On Wed, Jul 20, 2005 at 05:56:12AM -0700, Steve Peters via RT wrote:
> > Resubmitting a bug report of mine back from February;
> > this time through the proper channel (perlbug, not p5p).
> >
> > [paste]
> >
> > While editing my Damn Book I re-remembered that couple of months back
> > I ran into an anomaly in the handling of bitvectors.
> >
> > Fiction: you have a bitvector which you want to shift.
> >
> > The current (5.005_03-MT5) fact:
> >
> > perl -wle '$b = ""; vec($b, 0, 1) = 1;print unpack("b*",
> > $b);$b<<=1;print unpack("b*", $b)'
> > 10000000
> > 00001100
> >
> > Huh? Adding -w tells more, as usual:
> > Argument "^A" isn't numeric in left_shift at -e line 1.
> >
> > So left_shift assumes that the argument to shift is a number, but "^A"

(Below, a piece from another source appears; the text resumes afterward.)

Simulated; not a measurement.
{"formula": "Mg3V2O8", "space_group": "R-3m", "property": "band gap under pressure", "method": {"name": "r²SCAN, from cells of slightly less and more volume with the shape and atoms relaxed, at 0 K", "program": "dft", "known_error": "In our tests of r²SCAN on nine mostly stiff crystals without moments, the gap's dE/d ln V was on average 1.0 eV from the measured one and its dE/dP 7 meV per GPa, though a soft crystal's error per GPa can be many times that."}, "notes": ["The remaining notes are on the crystal's structure and ground state.", "In our tests on thirteen oxides of pentavalent V, the gap in r²SCAN was from 13% narrower than the measured one to 30% wider, and more often wider."], "caution": "Some of these results are doubtful; see the notes after them.", "structure": {"cell": {"a": 5.992, "c": 13.728}, "sites": [["Mg", "9d", 0.5, 0, 0.5], ["V", "6c", 0, 0, 0.3759], ["O", "6c", 0, 0, 0.2445], ["O", "18h", 0.154, 0.846, 0.5824]], "relaxed_in": "r²SCAN", "starting_structure": "a calculated one from the Materials Project"}, "values": {"gap_slope_with_pressure_meV_per_GPa": 1.0, "gap_slope_with_log_volume_eV": -0.12, "least_direct_gap_slope_with_log_volume_eV": -0.08, "hydrostatic_bulk_modulus_GPa": 125}, "ground_state": {"method": "r²SCAN", "program": "dft", "energy_above_hull_meV_per_atom": 19, "band_gap_eV": 3.72, "magnetic_order": "none"}, "notes_on_the_results": {"notes": ["With 2% less and more volume (steps of 0.02 in ln V), and the shape and atoms relaxed, the pressure changes by +2.61 and −2.40 GPa, which is a bulk modulus of 125 GPa. Each 1% of volume changes a by 0.37% and c by 0.26%.", "The r²SCAN gap changes by +3 meV when squeezed and by −1 meV when stretched, so dE/d ln V is −0.12 eV and dE/dP is 1.0 meV per GPa. The two sides differ, so that slope is rough.", "The least direct gap changes by +3 meV when squeezed and by −1 meV when stretched, so its dE/d ln V is −0.08 eV and its dE/dP is 0.6 meV per GPa. The two sides differ, so that slope is rough.", "A slope of under 1 eV in the volume is within the method's error, so even its sign is unsure.", "The remaining notes are on the crystal's structure and ground state.", "The crystal lies 19 meV per atom above another structure of this formula, one from the Materials Project in space group Cmce."]}, "run_times": {"this_property": ["r²SCAN relaxation in a fixed cell, 5 runs (13 atoms, 7×7×7 k-mesh): from 6 s (1 step) to 11 s (4 steps) on 16 vCPUs (AMD EPYC), summing to 43 s.", "r²SCAN single point with band energies, 3 runs (13 atoms, 4×4×4 k-mesh, bands at 37 k-points): 9 s each on 4 vCPUs (AMD EPYC), summing to 27 s.", "Together these used 13 vCPU-minutes."]}}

> > isn't, so it gets converted to string zero "0" (48, 0x30, 0b0000110).
> >
> > I consider this behaviour to be rather broken. I think
> >
> > $b <<= 1
> >
> > should shift the whole bitvector left by one position and
> >
> > vec($b, 2, 8) >>= 2
> >
> > should shift the bits 16..23 right by two positions (of course not
> > leaking into bits 8..15).
> >
>
> Just so we're clear, and to add a proper TODO test case, what would you
> consider the proper output to be?
I am opposed to such a change in behaviour.
<<= operates on numeric values, while vec operates on strings.
vec($b,0,1) = 1
is just the same as
$b = "\x0\x0\x0\x01"
(ignoring endianess and int size complications)
If the << and >> operators were to take any string as a bit pattern, then
it would break code like:
$b="1"; $b <<= 2; print $b
which should print 4, not "\xc4".
--
The Enterprise is captured by a vastly superior alien intelligence which
does not put them on trial.
-- Things That Never Happen in "Star Trek" #10